I noted in a prior real estate law blog what the steps the government must go through to take property through an eminent domain proceeding. A recent court decision reported by Rick Daysog in Sacramento County requiring the city of Rancho Cordova to pay the Lily Co. $7.9 million for its property illustrates the variation that can occur in determining fair market value.
First off, both the California and U.S. Constitutions require that parties that lose their property to an eminent domain proceeding receive just compensation. This compensation will place the owner in the same economic position that he would have occupied had the property not been taken. However, the property is not valued as to its worth to the owner or government, but what it is worth in the marketplace. Fair market value is the highest price a willing buyer would pay a willing seller, where neither party is under any particular necessity nor rush to do so, and who have full knowledge of all the possible uses of the property. Special value to the owner is not considered. Arguing fair market value with the agency often requires the owner get their own appraisal and consult with an experienced Sacramento real estate lawyer.

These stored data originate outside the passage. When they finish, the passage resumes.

Simulation summary

Formula  Symmetry  System  experiment  Method  Remark  Result
AlP  #166  (0001) surface plane, d_slab = 19.7 Å  -  GGA-PBEsol  -  surface energy 1.54 J/m^2
In3GaTe4  P-1  Cd substituting for In (site 1 of 2), 1 in 12  -  r²SCAN  -  unit cell dimension a 4.355 angstrom; b 7.487 angstrom; c lattice constant 7.520 angstrom; average nearest-neighbor distance at the 6-coordinate dopant site 3.055 angstrom; ΔV_atom/V_atom -0.528 %
Cd₄SeS₂Te  #6  -  -  r²SCAN  -  average volume per atom 28.5 Å3/atom
Zr₂HfN₃  #164  -  -  rev-vdW-DF2  -  density of states within about 0.2 eV of the Fermi energy 0.309 states/eV per atom
NbTi₂Hf₂C₂N₃  #44  -  -  SevenNet-0 (machine-learned potential)  -  polycrystalline transverse sound velocity 3.763 km/s; Debye temperature from elastic constants 561.7 K
15R-ZnS  #160  (112̄0) surface plane, d_slab = 3.8 Å  ZnS (cubic, F-43m): electron affinity = 3.9 eV (298 K)  GGA-PBEsol  -  electron affinity χ 3.18 eV
tetragonal spinel Cr₂NiO₄  -  Sb-on-Ni substitution, sublattice concentration 1/4  -  DFT-LDA  doubtful: it includes the strain energy of another functional's geometry  substitution energy 1.67 eV
SnPbI₆  #146  sheet, layer count 1  -  r2SCAN+rVV10  -  E_vac − E_VBM 6.41 eV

The fair market value cannot include any change due to the government project. For example, a new sports arena may increase the value of nearby land, but the government’s plan to build one is not taken into consideration in determining value.
Fair market value is the value of the property considering its highest and best use. The highest and best use is subject to three tests:
(1) the use must be physically and geographically possible on the site;
(2) the use must be legally permissible, or it must be reasonably probable that the use will become permissible within a reasonable time; and
(3) the use must be economically feasible.
Some examples: As to physical possibility, if the land is a swamp, and it must be filled in, the cost of fill and stabilization must be considered. As to legal permissibility, it must be allowable under the subject zoning, or there is a reasonable possibility that the zoning could be changed in the near future. As to feasibility, the economics of the project is considered. To fill in a swamp and change the zoning to allow a residential use just may not pencil out to be worthwhile.
In the Rancho Cordova case, the city did not take into account that a community college district had entered a contract to buy the land for $8.6 million in 2007. The district later backed out of the deal. The property is also near a light rail station, which should increase its value. However, the city’s redevelopment agency valued the property at only $2.2 million. The property owners would not accept the low value, and the jury agreed, awarding $7.9 million.